[Code of Federal Regulations]
[Title 12, Volume 1]
[Revised as of January 1, 2008]
From the U.S. Government Printing Office via GPO Access
[CITE: 12CFR41 App J]

[Page 462-465]

                       TITLE 12--BANKS AND BANKING

   CHAPTER I--COMPTROLLER OF THE CURRENCY, DEPARTMENT OF THE TREASURY

PART 41_FAIR CREDIT REPORTING--Table of Contents

                   Subpart J_Identity Theft Red Flags

  Sec. Appendix J to Part 41--Interagency Guidelines on Identity Theft
                  Detection, Prevention, and Mitigation

    Section 41.90 of this part requires each financial institution and
creditor that offers or maintains one or more covered accounts, as
defined in Sec. 41.90(b)(3) of this part, to develop and provide for
the continued administration of a written Program to detect, prevent,
and mitigate identity theft in connection with the opening of a covered
account or any existing covered account. These guidelines are intended
to assist financial institutions and creditors in the formulation and
maintenance of a Program that satisfies the requirements of Sec. 41.90
of this part.

                             I. The Program

    In designing its Program, a financial institution or creditor may
incorporate, as appropriate, its existing policies, procedures, and
other arrangements that control reasonably foreseeable risks to
customers or to the safety and soundness of the financial institution or
creditor from identity theft.

                   II. Identifying Relevant Red Flags

    (a) Risk Factors. A financial institution or creditor should
consider the following factors in identifying relevant Red Flags for
covered accounts, as appropriate:
    (1) The types of covered accounts it offers or maintains;
    (2) The methods it provides to open its covered accounts;
    (3) The methods it provides to access its covered accounts; and
    (4) Its previous experiences with identity theft.
    (b) Sources of Red Flags.

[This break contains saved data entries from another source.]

Calculated properties

According to PET-OMat-S (machine-learned potential), LaCuBi2 (P4/nmm) has a C11 of 94.23 GPa, a C12 of 41.48 GPa, a C13 of 40.04 GPa, a C33 of 62.21 GPa and a C44 of -12.17 GPa.

According to PBEsol, CaZn3O4 (R3m, no. 160) (remark: doubtful: the cell is unstable against strain in DFT) has a C11 of 167.6 GPa, a C12 of 105.4 GPa, a C13 of 80.48 GPa, a C33 of 210.4 GPa and a C44 of -17.26 GPa.

According to PET-OMAD-S (machine-learned potential), ScNbAs (P4/nmm, no. 129) has a C11 of 133.2 GPa, a C12 of 152.3 GPa, a C13 of 77.20 GPa, a C33 of 230.0 GPa and a C44 of 59.68 GPa.

At the PBEsol level, Hf2GeN4 (P-3m1, no. 164) (remark: doubtful: the cell is unstable against strain in DFT) shows a C11 of 216.0 GPa, a C12 of 130.9 GPa, a C13 of 109.3 GPa, a C33 of 354.6 GPa and a C44 of -25.00 GPa.

According to PBEsol, ScPt3Al2 (P4/mmm, no. 123) (remark: doubtful: the cell is unstable against strain in DFT) has a C11 of 161.5 GPa, a C12 of 217.4 GPa, a C13 of 144.2 GPa, a C33 of 300.0 GPa and a C44 of 79.73 GPa.

At the SevenNet-l3i5 (machine-learned potential) level, CsHF2 (cesium bifluoride) (R-3m, no. 166) shows a C11 of 33.69 GPa, a C12 of 26.96 GPa, a C13 of 24.60 GPa, a C33 of 32.23 GPa and a C44 of -1.87 GPa.

According to PET-OMat-S (machine-learned potential), Zr2Ir3Ga2 (R-3m, no. 166) (remark: doubtful: the cell is unstable against strain in DFT) has a C11 of 236.4 GPa, a C12 of 136.4 GPa, a C13 of 114.4 GPa, a C33 of 248.5 GPa and a C44 of 2.70 GPa.

At the PBEsol level, BaLaN (P4/nmm, no. 129) (remark: doubtful: the cell is unstable against strain in DFT) shows a C11 of 44.24 GPa, a C12 of 60.04 GPa, a C13 of 9.18 GPa, a C33 of 23.33 GPa and a C44 of 13.21 GPa.

According to PBEsol, LuNbO4 (lutetium niobate) (P4/nbm, no. 125) (remark: doubtful: the cell is unstable against strain in DFT) has a C11 of 260.3 GPa, a C12 of 81.80 GPa, a C13 of 114.1 GPa, a C33 of 362.1 GPa and a C44 of -84.26 GPa.

According to EAM (force field), TaNi (P4/nmm, no. 129) has a C11 of 121.4 GPa, a C12 of 131.4 GPa, a C13 of 122.6 GPa, a C33 of 176.0 GPa and a C44 of 66.48 GPa.

At the MACE-MPA-0 (machine-learned potential) level, Ag2AlSn (P4/mmm, no. 123) shows a C11 of 68.85 GPa, a C12 of 49.99 GPa, a C13 of 48.18 GPa, a C33 of 78.33 GPa and a C44 of -3.12 GPa.

According to SevenNet-l3i5 (machine-learned potential), Au2AgCuIn2 (P-4m2, no. 115) (remark: doubtful: the cell is unstable against strain in DFT) has a C11 of 61.56 GPa, a C12 of 78.49 GPa, a C13 of 68.81 GPa, a C33 of 79.44 GPa and a C44 of 12.85 GPa.

According to PET-OMAD-S (machine-learned potential), HgPbS2 (P-4m2, no. 115) (remark: doubtful: the cell is unstable against strain in DFT) has a C11 of 61.68 GPa, a C12 of 39.77 GPa, a C13 of 40.46 GPa, a C33 of 57.03 GPa and a C44 of -49.32 GPa.

At the PET-MAD-S 1.6 (machine-learned potential) level, CaAl2Ga4 (I4/mmm, no. 139) shows a C11 of 41.25 GPa, a C12 of 65.52 GPa, a C13 of 43.86 GPa, a C33 of 86.39 GPa and a C44 of -42.03 GPa.

At the PBEsol level, KRb2ScCl6 (R-3, no. 148) shows a C11 of 28.74 GPa, a C12 of 16.00 GPa, a C13 of 10.62 GPa, a C33 of 21.60 GPa, a C44 of 3.60 GPa and a highest Γ-point phonon frequency of the simulation cell of 290.2 1/cm.

At the SevenNet-l3i5 (machine-learned potential) level, BaSbO3 (R-3, no. 148) shows a C11 of 150.2 GPa, a C12 of 126.7 GPa, a C13 of 80.28 GPa, a C33 of 179.1 GPa and a C44 of 36.75 GPa.

According to MACE-MPA-0 (machine-learned potential), CdPtAl5 (P4/mmm, no. 123) has a C11 of 138.1 GPa, a C12 of 55.34 GPa, a C13 of 67.63 GPa, a C33 of 123.0 GPa and a C44 of -1.98 GPa.

At the PET-OMat-S (machine-learned potential) level, Cu3Si4 (I4/mmm) (remark: doubtful: the cell is unstable against strain in DFT) shows a C11 of 99.44 GPa, a C12 of 108.9 GPa, a C13 of 76.66 GPa, a C33 of 214.7 GPa and a C44 of -13.10 GPa.

According to PET-OMat-S (machine-learned potential), Pd2CdCu3 (P4/mmm) (remark: doubtful: the cell is unstable against strain in DFT) has a C11 of 117.9 GPa, a C12 of 132.5 GPa, a C13 of 115.4 GPa, a C33 of 153.3 GPa and a C44 of 67.79 GPa.

At the PBEsol level, MgLa4Ga (P4/mmm, no. 123) shows a C11 of 37.01 GPa, a C12 of 53.25 GPa, a C13 of 25.95 GPa, a C33 of 30.13 GPa, a C44 of 21.23 GPa and a polarization-averaged intraband plasma energy of 3.624 eV.

According to HSE06, HfMoNiSi2 (I-4m2, no. 119) (remark: doubtful: the cell is unstable against strain in DFT) has a C11 of 191.5 GPa, a C12 of 194.9 GPa, a C13 of 150.8 GPa, a C33 of 314.2 GPa and a C44 of 69.88 GPa.

At the HISS level, Fe3Zn (Pm-3m) (remark: doubtful: the run may have ended in a false, metastable or unconverged electronic or spin state) shows a C11 of 117.6 GPa, a C12 of 158.1 GPa and a C44 of -121.0 GPa.

At the SevenNet-l3i5 (machine-learned potential) level, KTaF6 (potassium hexafluorotantalate) (R-3m, no. 166) shows a C11 of 27.51 GPa, a C12 of 23.32 GPa, a C13 of 10.05 GPa, a C33 of 16.56 GPa and a C44 of 5.73 GPa.

According to PET-OMat-S (machine-learned potential), VFeBi (P63/mmc) has a C11 of 42.96 GPa, a C12 of 155.8 GPa, a C13 of 33.55 GPa, a C33 of 153.0 GPa and a C44 of 10.46 GPa.

At the PBEsol level, Pt4SiP (R-3m, no. 166) (remark: doubtful: the cell is unstable against strain in DFT) shows a C11 of 239.9 GPa, a C12 of 250.1 GPa, a C13 of 194.3 GPa, a C33 of 296.1 GPa and a C44 of -67.64 GPa.

According to SevenNet-l3i5 (machine-learned potential), In3Al2N2As3 (R3m, no. 160) has a C11 of 18.28 GPa, a C12 of 103.6 GPa, a C13 of 48.98 GPa, a C33 of 153.7 GPa and a C44 of 15.12 GPa.

According to r²SCAN, AgInRuH6 (P312) (remark: doubtful: the cell is unstable against strain in DFT) has a C11 of 155.8 GPa, a C12 of 89.92 GPa, a C13 of 29.40 GPa, a C33 of 83.46 GPa and a C44 of -4.32 GPa.

At the PET-OMat-S (machine-learned potential) level, SrTiIrIn (F-43m, no. 216) (remark: doubtful: the cell is unstable against strain in DFT) shows a C11 of 124.6 GPa, a C12 of 85.59 GPa and a C44 of -23.98 GPa.

According to PET-OMat-S (machine-learned potential), Ag2AuSn2 (P3m1, no. 156) has a C11 of 61.82 GPa, a C12 of 76.21 GPa, a C13 of 54.47 GPa, a C33 of 79.27 GPa and a C44 of 3.69 GPa.

According to EAM (force field), ZrAuAl2 (P4/mmm, no. 123) (remark: doubtful: it relaxed to a cell whose proportions differ from the given one's by over 8%) has a C11 of 100.2 GPa, a C12 of 106.2 GPa, a C13 of 76.47 GPa, a C33 of 88.66 GPa and a C44 of 16.60 GPa.

At the MACE-MPA-0 (machine-learned potential) level, CrLi8 (I4/mmm) (remark: doubtful: it relaxed to a cell whose proportions differ from the given one's by over 8%) shows a C11 of 42.54 GPa, a C12 of -2.56 GPa, a C13 of 13.35 GPa, a C33 of 22.74 GPa and a C44 of 11.84 GPa.

At the PBEsol level, hcp copper (remark: doubtful: two programs disagree under PBEsol) shows a C11 of 247.1 GPa, a Poisson's ratio from the Hill-averaged bulk and shear moduli of 0.343 and a polycrystalline longitudinal elastic wave velocity v_l of 5.096 km s⁻¹. Measurements on Cu (Fm-3m) find a longitudinal speed of sound of 4.76 km/s (polycrystal, 295 K). Measurements on Cu (phase not stated) find a Poisson's ratio of 0.35 (rolled, annealed).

Financial institutions and creditors
should incorporate relevant Red Flags from sources such as:
    (1) Incidents of identity theft that the financial institution or
creditor has experienced;
    (2) Methods of identity theft that the financial institution or
creditor has identified that reflect changes in identity theft risks;
and
    (3) Applicable supervisory guidance.
    (c) Categories of Red Flags. The Program should include relevant Red
Flags from the following categories, as appropriate. Examples of Red
Flags from each of these categories are appended as Supplement A to this
Appendix J.
    (1) Alerts, notifications, or other warnings received from consumer
reporting agencies or service providers, such as fraud detection
services;
    (2) The presentation of suspicious documents;
    (3) The presentation of suspicious personal identifying information,
such as a suspicious address change;
    (4) The unusual use of, or other suspicious activity related to, a
covered account; and
    (5) Notice from customers, victims of identity theft, law
enforcement authorities, or other persons regarding possible identity
theft in connection with covered accounts held by the financial
institution or creditor.

                        III. Detecting Red Flags

    The Program's policies and procedures should address the detection
of Red Flags in connection with the opening of covered accounts and
existing covered accounts, such as by:
    (a) Obtaining identifying information about, and verifying the
identity of, a person opening a covered account, for example, using the
policies and procedures regarding identification and verification set
forth in the Customer Identification Program rules implementing 31
U.S.C. 5318(l) (31 CFR 103.121); and
    (b) Authenticating customers, monitoring transactions, and verifying
the validity of change of address requests, in the case of existing
covered accounts.

              IV. Preventing and Mitigating Identity Theft

    The Program's policies and procedures should provide for appropriate
responses to the Red Flags the financial institution or creditor has
detected that are commensurate with the degree of risk posed. In
determining an appropriate response, a financial institution or creditor
should consider aggravating factors that may heighten the risk of
identity theft, such as a data security incident that results in
unauthorized access to a customer's account records held by the
financial institution, creditor, or third party, or notice that a
customer has provided information related to a covered account held by
the financial institution or creditor to someone fraudulently claiming
to represent the financial institution or creditor or to a fraudulent
website. Appropriate responses may include the following:

[[Page 463]]

    (a) Monitoring a covered account for evidence of identity theft;
    (b) Contacting the customer;
    (c) Changing any passwords, security codes, or other security
devices that permit access to a covered account;
    (d) Reopening a covered account with a new account number;
    (e) Not opening a new covered account;
    (f) Closing an existing covered account;
    (g) Not attempting to collect on a covered account or not selling a
covered account to a debt collector;
    (h) Notifying law enforcement; or
    (i) Determining that no response is warranted under the particular
circumstances.

                         V. Updating the Program

    Financial institutions and creditors should update the Program
(including the Red Flags determined to be relevant) periodically, to
reflect changes in risks to customers or to the safety and soundness of
the financial institution or creditor from identity theft, based on
factors such as:
    (a) The experiences of the financial institution or creditor with
identity theft;
    (b) Changes in methods of identity theft;
    (c) Changes in methods to detect, prevent, and mitigate identity
theft;
    (d) Changes in the types of accounts that the financial institution
or creditor offers or maintains; and
    (e) Changes in the business arrangements of the financial
institution or creditor, including mergers, acquisitions, alliances,
joint ventures, and service provider arrangements.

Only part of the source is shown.